Washington, D.C. — According to court filings, the tobacco companies are seeking to block public disclosure of proposed statements a federal judge has ordered them to make to correct their deceptions about their deadly products. Our organizations today urged U.S. District Court Judge Gladys Kessler — who in 2006 found the tobacco companies guilty of violating civil racketeering laws — to require public disclosure of the government's proposed corrective statements and research about them (see our court filing).

As public health groups that are parties to the federal government's racketeering lawsuit against the tobacco companies, we vigorously oppose the companies' efforts to delay and weaken remedies imposed to address their fraudulent conduct. Even after being found guilty of deceiving the American people, the tobacco companies are still seeking to escape the consequences of their actions.

Keeping the proposed statements secret serves only to give the tobacco companies the opportunity to delay and weaken the statements and furthers their goal of continuing business as usual. As our court filing states, 'The public has the right to know what the government is proposing, and why.'

In 2006, Judge Kessler issued a landmark verdict finding the major cigarette manufacturers guilty of violating civil provisions of the Racketeer Influenced and Corrupt Organizations Act (RICO). Judge Kessler's 1,683-page opinion found that the companies have engaged in a decades-long conspiracy to deceive the American public and target children with their deadly and addictive products. In June 2010, the U.S. Supreme Court refused to hear appeals in the case, allowing Judge Kessler's verdict to stand.

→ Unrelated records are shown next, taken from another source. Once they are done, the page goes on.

Relaxed surfaces of LaNiIn4 (Cmcm)

Miller indices refer to the conventional cell with roughly a = 4.5 Å, b = 16.9 Å, c = 7.2 Å. A slab's termination, or an adsorbate's site, needn't be the most stable one. Unless it was free, the lattice is the bulk crystal's, which may come from another functional.

A (112) slab with H added as an adsorbate (1 H, 24 In, 6 La and 6 Ni atoms), relaxed in RPBE with the first 19 atoms held:
37
Lattice="8.9237 0 0 -2.355 11.5459 0 0 0 22.949" pbc="T T F"
In 3.387 11.244 6.5
In 4.61 4.828 6.785
Ni 4.654 2.151 7.003
In 7.212 2.559 6.966
In 7.691 5.668 7.336
La 5.089 8.262 7.256
In -0.439 8.847 7.425
In 6.576 11.429 7.409
In 2.023 6.772 7.535
La 1.525 3.31 7.807
In 3.059 0.322 7.892
Ni 2.139 9.419 8.066
In 4.626 3.095 9.394
Ni 3.242 5.527 9.608
La 6.238 0.125 9.912
In 5.827 6.013 9.99
In 3.432 8.272 10.117
In 7.746 3.4 10.225
In 6.569 9.173 10.225
In 0.784 10.076 10.335
In 0.735 0.785 10.428
La 0.326 6.674 10.554
Ni 3.31 1.285 10.863
In 1.923 3.712 11.062
Ni 2.06 8.911 12.393
In 3.496 6.476 12.5
La 5.034 3.519 12.691
In 4.549 0.018 12.92
In 6.575 6.871 13.021
In 7.747 1.113 13.066
In 4.648 9.462 13.055
La -0.86 10.039 13.205
In -0.559 4.208 13.482
Ni 2.061 4.553 13.529
In 1.921 1.854 13.618
In 0.879 7.033 13.994
H 3.269 3.996 14.344

A (112) slab with H added as an adsorbate (1 H, 24 In, 6 La and 6 Ni atoms), relaxed in RPBE with the first 19 atoms held:
37
Lattice="8.9237 0 0 -2.355 11.5459 0 0 0 22.949" pbc="T T F"
In 3.387 11.244 6.5
In 4.61 4.828 6.785
Ni 4.654 2.151 7.003
In 7.212 2.559 6.966
In 7.691 5.668 7.336
La 5.089 8.262 7.256
In -0.439 8.847 7.425
In 6.576 11.429 7.409
In 2.023 6.772 7.535
La 1.525 3.31 7.807
In 3.059 0.322 7.892
Ni 2.139 9.419 8.066
In 4.626 3.095 9.394
Ni 3.242 5.527 9.608
La 6.238 0.125 9.912
In 5.827 6.013 9.99
In 3.432 8.272 10.117
In 7.746 3.4 10.225
In 6.569 9.173 10.225
In 0.776 10.071 10.337
In 0.735 0.798 10.473
La 0.325 6.674 10.543
Ni 3.314 1.293 10.846
In 1.914 3.736 11.094
Ni 2.096 8.929 12.384
In 3.473 6.459 12.509
La 4.992 3.468 12.652
In 4.536 0.034 12.904
In 7.778 1.1 13.137
In 6.531 6.9 13.065
In 4.645 9.485 13.057
La -0.886 10.1 13.208
In -0.698 4.224 13.343
Ni 1.836 4.72 13.542
In 1.907 2.01 13.719
In 0.797 7.192 13.973
H 1.638 5.466 14.907

A (112) slab with NH2 added as an adsorbate (2 H, 24 In, 6 La, 1 N and 6 Ni atoms), relaxed in RPBE with the first 19 atoms held:
39
Lattice="8.9237 0 0 -2.355 11.5459 0 0 0 22.949" pbc="T T F"
In 3.387 11.244 6.5
In 4.61 4.828 6.785
Ni 4.654 2.151 7.003
In 7.212 2.559 6.966
In 7.691 5.668 7.336
La 5.089 8.262 7.256
In -0.439 8.847 7.425
In 6.576 11.429 7.409
In 2.023 6.772 7.535
La 1.525 3.31 7.807
In 3.059 0.322 7.892
Ni 2.139 9.419 8.066
In 4.626 3.095 9.394
Ni 3.242 5.527 9.608
La 6.238 0.125 9.912
In 5.827 6.013 9.99
In 3.432 8.272 10.117
In 7.746 3.4 10.225
In 6.569 9.173 10.225
In 0.781 10.065 10.335
In 0.724 0.772 10.421
La 0.299 6.678 10.541
Ni 3.299 1.274 10.851
In 1.928 3.74 11.11
In 3.431 6.41 12.384
Ni 2.031 8.841 12.39
La 5.038 3.473 12.832
In 2.184 11.49 12.9
In 7.748 1.026 13.046
In 6.571 6.802 13.015
In 4.625 9.382 13.075
La -0.867 9.932 13.214
In 1.871 1.709 13.467
In -0.483 4.156 13.515
Ni 2.162 4.452 13.681
In 0.888 6.977 14.038
N 3.76 4.126 14.846
H 4.006 5.001 15.32
H 3.533 3.463 15.593

A (112) slab with NH2 added as an adsorbate (2 H, 24 In, 6 La, 1 N and 6 Ni atoms), relaxed in RPBE with the first 19 atoms held:
39
Lattice="8.9237 0 0 -2.355 11.5459 0 0 0 22.949" pbc="T T F"
In 3.387 11.244 6.5
In 4.61 4.828 6.785
Ni 4.654 2.151 7.003
In 7.212 2.559 6.966
In 7.691 5.668 7.336
La 5.089 8.262 7.256
In -0.439 8.847 7.425
In 6.576 11.429 7.409
In 2.023 6.772 7.535
La 1.525 3.31 7.807
In 3.059 0.322 7.892
Ni 2.139 9.419 8.066
In 4.626 3.095 9.394
Ni 3.242 5.527 9.608
La 6.238 0.125 9.912
In 5.827 6.013 9.99
In 3.432 8.272 10.117
In 7.746 3.4 10.225
In 6.569 9.173 10.225
In 0.755 10.093 10.361
In 0.734 0.794 10.469
La 0.318 6.718 10.589
Ni 3.317 1.291 10.857
In 1.924 3.727 11.064
Ni 2.068 8.871 12.34
La 5.027 3.442 12.646
In 3.511 6.445 12.585
In 6.556 6.816 12.92
In 2.19 11.531 12.9
In 4.632 9.446 13.033
In 7.781 1.06 13.103
La -0.851 9.974 13.428
Ni 1.891 4.619 13.483
In 1.948 1.934 13.637
In -0.666 4.157 13.572
In 0.792 7.045 13.925
N -0.098 8.619 15.403
H 0.68 8.97 15.971
H -0.74 8.161 16.056

A (112) slab (24 In, 6 La and 6 Ni atoms), relaxed in RPBE with the first 19 atoms held:
36
Lattice="8.9237 0 0 -2.355 11.5459 0 0 0 22.949" pbc="T T F"
In 3.387 11.244 6.5
In 4.61 4.828 6.785
Ni 4.654 2.151 7.003
In 7.212 2.559 6.966
In 7.691 5.668 7.336
La 5.089 8.262 7.256
In -0.439 8.847 7.425
In 6.576 11.429 7.409
In 2.023 6.772 7.535
La 1.525 3.31 7.807
In 3.059 0.322 7.892
Ni 2.139 9.419 8.066
In 4.626 3.095 9.394
Ni 3.242 5.527 9.608
La 6.238 0.125 9.912
In 5.827 6.013 9.99
In 3.432 8.272 10.117
In 7.746 3.4 10.225
In 6.569 9.173 10.225
In 0.779 10.076 10.329
In 0.733 0.795 10.467
La 0.317 6.684 10.529
Ni 3.32 1.273 10.826
In 1.932 3.716 11.059
Ni 2.059 8.924 12.381
La 5.04 3.49 12.64
In 3.503 6.476 12.556
In 4.541 0.032 12.905
In 6.56 6.901 13.043
In 4.64 9.489 13.033
In 7.784 1.133 13.121
La -0.887 10.089 13.193
In -0.643 4.236 13.509
Ni 1.916 4.643 13.459
In 1.95 1.963 13.66
In 0.818 7.094 13.945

One of Judge Kessler's remedies, since upheld on appeal, requires the tobacco companies to make corrective statements about the health harms of smoking and secondhand smoke and their deceptive practices through newspaper and television advertising, at point of sale, on their web sites and on cigarette packaging. The government has been conducting research to determine the most effective corrective statements and, as ordered by Judge Kessler, was scheduled to submit the proposed statements to the court on Thursday. But public disclosure of the proposed statements was delayed because of a challenge by the tobacco companies.